The Department of Public Works director told the Park and Recreation Commission on June 22 that Little League representatives have asked the town to provide additional, recurring maintenance on several baseball diamonds and that the department is reviewing funding and priority options.
The DPW director said the town currently uses a tiered system (green/yellow/red) to set levels of service and that the fields are being maintained to a safe standard. "What is unsafe about our fields? My answer is nothing—the fields are all safe," the DPW director said, adding that user groups want a higher level of finish on certain diamonds.
Commissioners and staff discussed three practical funding approaches: 1) make elevated maintenance a recurring line item in the Park and Recreation/DPW budget; 2) continue to supplement DPW work with one-time donations or commission allocations (the commission allocated $20,000 last year); or 3) modestly increase user fees and place a portion into a maintenance-revolving account. A DPW presenter described how user fees have been handled in recent years, using an illustrative example that allocates roughly $110,000 of fee revenue to maintenance and about $20,000 to administrative costs for a $130,000 total collection.

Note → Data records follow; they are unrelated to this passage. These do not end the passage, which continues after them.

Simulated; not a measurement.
{"formula": "MnCu8", "space_group": "I4/mmm", "property": "altermagnetism and spin splitting", "method": {"name": "r²SCAN", "program": "dft", "known_error": "Its classing of a given order agreed with a second analysis for all 137 antiferromagnets in our tests, so it is as sure as the calculated order and structure."}, "notes": ["The remaining notes are on the crystal's structure and ground state.", "r²SCAN can give a metal moments that are too large, or that the real one lacks, and can choose the wrong order."], "structure": {"cell": {"a": 7.67, "c": 3.621}, "sites": [["Mn", "2a", 0, 0, 0], ["Cu", "8h", 0.3306, 0.3306, 0], ["Cu", "8i", 0.3358, 0, 0]], "relaxed_in": "r²SCAN", "starting_structure": "a calculated one from the Alexandria database"}, "values": {"is_altermagnet": false, "largest_spin_moment_within_a_sphere_μB": 3.91}, "ground_state": {"method": "r²SCAN", "program": "dft", "energy_above_hull_meV_per_atom": 20, "magnetic_order": "antiferromagnetic"}, "notes_on_the_results": {"notes": ["In the calculated order, spins are parallel out to 3.62 Å, and opposed in all of the Mn–Mn pairs at 5.72 Å and in none at 7.24 Å. The real crystal's pattern can be another.", "It isn't an altermagnet, since a translation takes one spin's atoms to the other's, which makes the two spins' bands the same at every k-point. None of the orders that were searched is one."]}}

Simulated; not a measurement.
{"formula": "Fr2Pb2S3", "space_group": "I2_13", "property": "orbital make-up of the electronic states", "method": {"name": "r²SCAN+rVV10, with Löwdin's projections of the states", "program": "our DFT code", "known_error": "In our tests on 61 crystals, our DFT code and VASP agreed within 0.05 eV on a centre and 1 point on a share nine times in ten, but another choice of orbitals often changes a share by 10 to 60% of itself, and typically moves a centre by 0.1 eV, or by 0.3 for an early metal's d and 0.7 for a metal's p."}, "notes": ["Our DFT code projects the states on free atoms' orbitals, made orthogonal by Löwdin's method, and our own script averages over energy, so counts and shares are approximate.", "A shell's centre is the mean energy of the middle 80% of its filled states, over all its element's atoms, and its marks are the means around their 10% and 90% points. Its count includes its share of the bonds, so a formally empty shell has one too.", "Energies are from the valence-band top, and states are counted down to −17 eV. A shell may have gaps between its marks, so its centre is a mean and needn't be a level. Weight in a distant band can pull a mark far out, and the centre too.", "The shares of the highest filled and the lowest empty state are means over any states that are degenerate with them. Those within 0.3 eV can differ, since a flatter band nearby can outweigh that state.", "The rest of the states lies in shells that aren't named, such as most elements' outer s, or in no orbital, as between the atoms. Most metals' empty p shells aren't projected on, so their neighbours' counts and shares take in part of that weight.", "These states are calculated without spin–orbit coupling, which would split Pb 6p.", "The remaining notes are on the crystal's structure and ground state.", "Nearly all the compounds of Fr from which the hull is built are copies of like elements' compounds, so a missing competing phase is likelier than usual.", "Without spin–orbit coupling, the gap in r²SCAN+rVV10 of a compound of Pb, Bi or Po can be far wider than the real one, as it is in PbTe and Bi₂Te₃.", "With spin–orbit coupling a gap in r²SCAN+rVV10 is usually too narrow, so it needn't be nearer the real one than the gap without."], "values": {"filled_shells": {"Pb 6s": {"electrons_per_atom": 1.8, "centre_eV": -7.45, "lower_mark_eV": -11.4, "upper_mark_eV": -2.8}, "Pb 6p": {"electrons_per_atom": 1.8, "centre_eV": null, "lower_mark_eV": null, "upper_mark_eV": -1.0}, "S 3p": {"electrons_per_atom": 4.9, "centre_eV": -1.51, "lower_mark_eV": -4.4, "upper_mark_eV": -0.7}}, "shares_within_0.3_eV_of_the_valence_band_top_percent": {"S 3p": 65, "Pb 6p": 22, "Pb 6s": 11, "the rest": 3}, "shares_within_0.3_eV_of_the_conduction_band_bottom_percent": {"Pb 6p": 71, "S 3p": 7, "Pb 6s": 1, "the rest": 21}, "shares_of_the_highest_filled_state_percent": {"S 3p": 63, "Pb 6p": 22, "Pb 6s": 13, "the rest": 2}, "shares_of_the_lowest_empty_state_percent": {"Pb 6p": 77, "S 3p": 4, "Pb 6s": 1, "the rest": 18}}, "structure": {"cell": {"a": 10.618}, "sites": [["Fr", "8a", 0.0223, 0.0223, 0.0223], ["Pb", "8a", 0.2452, 0.2452, 0.2452], ["S", "12b", 0.2884, 0, 0.25]], "relaxed_in": "r²SCAN+rVV10", "starting_structure": "a guess, made by putting other elements into another crystal's structure, with its cell estimated from like compounds, by learned potentials and a fit to DFT's volumes"}, "ground_state": {"method": "r²SCAN+rVV10", "program": "our DFT code", "energy_above_hull_meV_per_atom": 50, "magnetic_order": "none"}, "notes_on_the_results": {"notes": ["Part of Pb 6p lies far down, among the s bands, which pull its lower mark down to −11.0 eV, and can pull its centre too, which comes out at −3.22 eV, so neither is given as a value."]}, "run_times": {"this_property": ["Our DFT code, r²SCAN+rVV10 single point with density of states (14 atoms, 4×4×4 k-mesh, 8×8×8 k-mesh for the density of states): 79 s on 16 vCPUs (Intel Xeon)."]}}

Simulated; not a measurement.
{"formula": "Al3Si", "space_group": "Pm-3m", "property": "plasma frequency and Fermi velocity", "method": {"name": "r²SCAN", "program": "The DFT code and BoltzTraP2 26.3.1", "known_error": "In our tests on 28 metals, its plasma frequencies missed the measured ones by 13% in the median and were mostly too high, most of all in the magnets Fe and FeSn, at 1.7 and 2.6 times the measured."}, "notes": ["BoltzTraP2 interpolated the bands from 1938 irreducible k-points. The sums over the Fermi surface are at 300 K, without spin–orbit coupling. The plasma frequency is Drude's, unscreened. All electrons are taken to have one mean free path λ, which isn't calculated. Correlations that make electrons heavier are left out."], "values": {"plasma_frequency_eV": 11.97, "rms_fermi_velocity_1e5_m_per_s": 14.5, "resistivity_times_mean_free_path_1e-16_ohm_m2": 5.17}, "structure": {"cell": {"a": 3.943}, "sites": [["Al", "3c", 0, 0.5, 0.5], ["Si", "1a", 0, 0, 0]], "relaxed_in": "r²SCAN", "starting_structure": "a calculated one from the Alexandria database"}, "ground_state": {"method": "r²SCAN", "program": "dft", "energy_above_hull_meV_per_atom": 155, "magnetic_order": "none"}, "notes_on_the_results": {"notes": ["On their own k-mesh, these sums have 0.40 states per eV and atom at the Fermi level."]}, "run_times": {"this_property": ["r²SCAN single point with band energies, 9 runs (4 atoms, 686 k-points): from 3 s (bands at 140 k-points) to 15 s (bands at 320 k-points) on 4 vCPUs, summing to 71 s.", "BoltzTraP2, band interpolation and Boltzmann transport, 5 runs (4 atoms): from 10 s (4 bands, 60 irreducible k-points) to 61 s (5 bands, 1,938 irreducible k-points) on 4 vCPUs (AMD EPYC), summing to 1.8 min.", "Together these used 12 vCPU-minutes."]}}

Commissioners asked staff to clarify priorities by re-circulating the town’s color-coded field list and to confirm the cost delta between the present service level and the requested "next level" maintenance. Several commissioners emphasized that volunteers historically provided much of the extra work and that volunteer capacity has declined.
Staff and commissioners raised procurement and timing constraints: DPW urged starting the contracting process in September so contracted work can occur before the spring season; late bid awards in past years delayed field readiness. The DPW director said some enhancements require annual work—"every year"—and that if the town opts to fund an elevated level, it needs a sustainable plan for staffing and contracting.
The commission asked DPW to provide: a prioritized, up-to-date list of fields showing current tiering; the estimated annual cost to elevate specific fields; a proposal for how any user-fee increase would be partitioned into a maintenance account; and a timeline for contracting so work can be completed before the playing season.
Next steps: staff will recirculate the tiered list, provide cost estimates, and the commission will consider whether to add a recurring budget request, adjust user fees, or continue with a mixed approach that combines fees, commission support and targeted donations.